Maildir relies on the underlying filesystem for its scalability, as it will characteristically create many small files, one per message. If you have a lot of emails, Maildir is usually easier and faster to deal with.
Are there data integrity concerns / differences?
Yes, the main one is that mbox requires read/write file locking on the whole archive, meaning reads must wait for writes, and each individual write must wait for all other accesses. If it were used in such a way that locking isn't possible, such as over an NFS share, the archive is subject to corruption. Any random corruption can affect the whole archive rather than a single message.
With Maildir, locking can be at the level of the individual message, for most operations, and corruption in any file will only affect that message. Any indexes into the messages can be rebuilt if needed from the messages themselves.

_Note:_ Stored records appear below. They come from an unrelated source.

First-principles data

ordered SnS0.75Se0.5Te0.75 (Cm) was studied in MS-PBEl, where its density of states N(E) averaged over approximately E_F ± 0.4 eV equals 0.191 states/eV per atom.
Ba4SnS5 (I4/m) was studied in vdW-DF2, where its ΔH_f equals -2.21 eV per atom.
The neutral Cu_i defect in MoTe8TiW2 (Pmm2) (24-atom host supercell) was studied in r2SCAN+rVV10, where its density of states N(E) averaged over approximately E_F ± 0.4 eV equals 0.286 states/eV per atom.
a (100)-oriented Au4InPd surface (C2/m) (t_film = 17.4 Å) was studied in HSE, where its density of states N(E) averaged over approximately E_F ± 0.2 eV equals 0.288 states/eV per atom.
Within rev-vdW-DF2, ordered BiSbSTe1.5Se0.5 (Cm) is found to have a cell volume per atom of 30.0 Å^3/atom.
Within GGA-PBEsol, the Co_Ni defect (12-fold site) in Ni5SiTi (P4/mmm) (substituted fraction x = 1/20) is found to have a substitution energy of 0.00 eV.
The Sb_Te defect (site 3 of 4) in Cd5MgSe2Te4 (P3m1) (substituted fraction x = 1/12) was studied in r²SCAN, where its length of lattice vector a equals 4.513 Å, its lattice parameter c equals 22.32 Å, its average of the 4 shortest interatomic distances from the doping site equals 2.765 Å and its ΔV_atom/V_atom equals -0.012 %.
La4O4S3Se (Cm) was studied in HSE06@PBE, where its calculated energy band gap equals 2.00 eV.
Within GGA-PBEsol, the neutral Cr_As defect in As2BaCrNi (I-4m2) (vs. pure elements, 25 atoms/cell) (remark: doubtful) is found to have a ΔE_f of 3.79 eV.
The neutral H_i defect in Ge3Ir4La2Zn (P-4m2) (vs. pure elements, 30 atoms/cell) was studied in r2SCAN+SOC (remark: doubtful: it includes the strain energy of another functional's geometry), where its ΔE_f equals 0.10 eV.
Al substituting for Au in Nb3AuN (R-3m) (1 in 7) was studied in HSE, where its substitution energy equals -0.04 eV.
Within vdW-DF2, the neutral Co_i defect in BaCoO8S2 (C2/m) (36-atom host supercell) is found to have a net μ_spin per cell of 10 μ_B and a largest on-site spin moment of 2.370 μ_B.
The S_Ge defect in zinc-blende Si0.5Ge0.5 (substituted fraction x = 1/27) was studied in GGA-PBEsol (remark: doubtful), where its substitution energy equals 0.99 eV.
Within SOGGA, the Pt_Ir defect in Al6CoCu2Ir (P3m1) (substituted fraction x = 1/4) (remark: doubtful: it includes the strain energy of another functional's geometry) is found to have a substitution energy of -0.39 eV.
Within PET-OMat-S (machine-learned potential), the neutral V_Ge defect (site 1 of 3) in Ge4Ir3La2Zn (C222) (vs. pure elements, 30 atoms/cell) is found to have a ΔE_f of 1.80 eV.
Within HISS, a (001)-oriented CoRh8 surface (I4/mmm) (t_film = 7.5 Å) (remark: not the ground state) is found to have a calculated energy band gap of 0.00 eV.
Within GGA-PBEsol, a (11-20)-oriented AgCuSr surface (P-6m2) (t_film = 8.9 Å) is found to have a WF of 3.30 eV.
Within GGA-PBEsol, a neutral Ir vacancy (5-fold site) in La2TiIr3Si4 (P-4m2) (30-atom cell, from the pure elements) is found to have a ΔE_f of 2.36 eV.
Within r²SCAN, a neutral In vacancy (next to 3 N and 1 P) in In4Al2N3P3 (Cm) (36-atom cell) is found to have a density of states N(E) averaged over approximately E_F ± 0.4 eV of 0.246 states/eV per atom.
Within r²SCAN, a (001)-cut slab of Ga5Ir6Ni (slab thickness ca. 13 Å, Miller indices {110} in the underlying cubic lattice, Cd substitution at the outermost Ga positions) (remark: doubtful) is found to have a WF of 4.82 eV.
MoNb4S10 (R3m) was studied in vdW-DF3-opt1, where its density of states N(E) averaged over approximately E_F ± 0.4 eV equals 0.588 states/eV per atom.
Chevrel-phase Mo6S8Sr was studied in r²SCAN, where its ρ_calc equals 5.276 g/cm^3, its mean nearest-neighbour distance equals 2.449 Å and its average nearest-neighbor distance around Mo (CN = 9) equals 2.572 Å.
Within HSE, Au2Sc3Zn4 (C2/m) is found to have a density of states N(E) averaged over approximately E_F ± 0.4 eV of 0.391 states/eV per atom.
RbVN2 (Fd-3m) was studied in r2SCAN+D3(BJ), where its ΔH_f equals -0.96 eV per atom.
ordered W0.25Mo0.75S1.75Te0.25 (Pm) was studied in DD-RSH-CAM, where its calculated maximum gap around the Fermi energy equals 1.033 eV and its calculated HOMO-LUMO gap equals 1.033 eV.
a (010)-oriented double perovskite O6SbScSr2 surface (P21/c) (t_film = 11.4 Å) was studied in r²SCAN, where its surface energy per unit area equals 1.50 J m⁻².
Within r²SCAN, the neutral Y_In defect (site 2 of 2) in Br6In2KY (R3) (vs. pure elements, 30 atoms/cell) is found to have a ΔE_f of -0.21 eV.
Within MS0, the neutral B_i defect in CaIn3 (P63/mmc) (supercell of 24 atoms, under calcium-rich conditions) (remark: doubtful: it includes the strain energy of another functional's geometry) is found to have a ΔE_f of 2.24 eV.
The neutral V_O defect (site 1 of 4) in Cu2H2NaO10Se2 (C2/m) (34-atom host supercell) was studied in r²SCAN (remark: doubtful), where its net μ_spin per cell equals 1.996 μ_B.
Within r²SCAN, a (110)-oriented Au3GaMg4 surface (P4/mmm) (t_film = 4.6 Å) is found to have a WF of 3.96 eV.
Within r²SCAN, Th3N4 (trithorium tetranitride) (R-3m) is found to have a length of lattice vector a of 3.874 Å and a lattice parameter c of 27.47 Å. Measurements on Th3N4 (R-3m) find a = 3.871, c = 27.385 Å (Al4C3 type, 298 K, X-ray powder diffraction).
Within HSE06+D3, the F_Cl defect (site 2 of 3) in Cl3H2ILa2 (P3m1) (substituted fraction x = 1/12) is found to have a length of lattice vector a of 4.057 Å, a lattice parameter c of 13.86 Å, an average of the 6 shortest interatomic distances from the doping site of 2.566 Å and a ΔV_atom/V_atom of -1.107 %.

Are there clearly defined situations where you should use one format over the other?
It's more the case that Maildir is starting to replace mbox as the universally preferred format, with no significant drawbacks.
Its main limitation is its creation of many, many small files, which had the ability to put a strain on some filesystems and/or be inefficient depending on filesystem cluster size. This is less of an issue with modern filesystems. It can also inform your backup strategy, but on the whole it does give more flexibility to your choice of backup strategy.